● WHAT NEEDS TO BE DONE: Write out each line of the entries exactly, starting at the first and finishing with the line that contains "[LDA] UCuSb2 in".

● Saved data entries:
────

First-principles data

[r²SCAN] Pb3Sn2S3Se2 in Cm, As substituting for Se (next to 6 Pb), 1 in 6: average distance from the dopant site to its 6 nearest neighbors = 2.971 angstrom
[GGA-PBEsol] Hf3Si2 in P4/mbm, No. 127, (101) face, slab thickness = 9.6 Å: surface energy γ = 2.56 J/m^2
[GGA-PBEsol] PtNi2 in C2/m, No. 12, (100) face, slab thickness = 15.4 Å: workfunction = 4.96 eV
[HISS] Y3PtGa3Sn2 in P31m, No. 157: D(E) averaged from about 0.4 eV below to about 0.4 eV above E_F = 0.383 states/eV per atom
[PET-OMAD-S (machine-learned potential)] AgCu9 in P4/mmm, (110) surface, 7.3 Å film: surface energy γ = 1.69 J/m^2
[LDA] UCuSb2 in P4/nmm, No. 129, (100) face, slab thickness = 6.4 Å (remark: doubtful: it includes the strain energy of another functional's geometry): surface energy γ = 1.26 J/m^2
[r²SCAN] AgInSSe in I212121, No. 24, zirconium dopant on an indium site (Zr_{In}), sublattice concentration 1/8: a = 5.946 angstrom, unit-cell parameter b = 6.067 angstrom, lattice constant c = 11.73 angstrom, average distance from the dopant site to its 4 nearest neighbors = 2.503 angstrom, lattice volume change on a per-atom basis = 0.836 %
[r²SCAN] Ag3MnP2O8 in P-1, No. 2, neutral manganese antisite on the phosphorus site (Mn_{P}), 42-atom supercell: net μ_spin per cell = 14 μB, largest on-site spin moment = 3.492 μB
[rMS-RPBEl] CaRh2B2 in Fddd, No. 70, (010) face, slab thickness = 6.9 Å (remark: doubtful: it includes the strain energy of another functional's geometry): surface energy γ = 1.73 J/m^2
[rVV10] skippenite (Bi2Se2Te) in R-3m, O substituting for Se, 1 in 14: substitution energy E_sub = -0.78 eV
[HSE] beta-NaN3, (10-10) face, slab thickness = 8.4 Å: ionization potential = 4.89 eV
[GW (G₀W₀@r2SCAN)] 3R-WS2, 2D form, 1-layer slab: calculated bandgap energy = 2.88 eV; vs measured: WS2 (R3m): optical gap 2.02 eV (film, 1 layer, photoluminescence band centre)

────

● EXERCISE SOLUTION:
First-principles data

[r²SCAN] Pb3Sn2S3Se2 in Cm, As substituting for Se (next to 6 Pb), 1 in 6: average distance from the dopant site to its 6 nearest neighbors = 2.971 angstrom
[GGA-PBEsol] Hf3Si2 in P4/mbm, No. 127, (101) face, slab thickness = 9.6 Å: surface energy γ = 2.56 J/m^2
[GGA-PBEsol] PtNi2 in C2/m, No. 12, (100) face, slab thickness = 15.4 Å: workfunction = 4.96 eV
[HISS] Y3PtGa3Sn2 in P31m, No. 157: D(E) averaged from about 0.4 eV below to about 0.4 eV above E_F = 0.383 states/eV per atom
[PET-OMAD-S (machine-learned potential)] AgCu9 in P4/mmm, (110) surface, 7.3 Å film: surface energy γ = 1.69 J/m^2
[LDA] UCuSb2 in P4/nmm, No. 129, (100) face, slab thickness = 6.4 Å (remark: doubtful: it includes the strain energy of another functional's geometry): surface energy γ = 1.26 J/m^2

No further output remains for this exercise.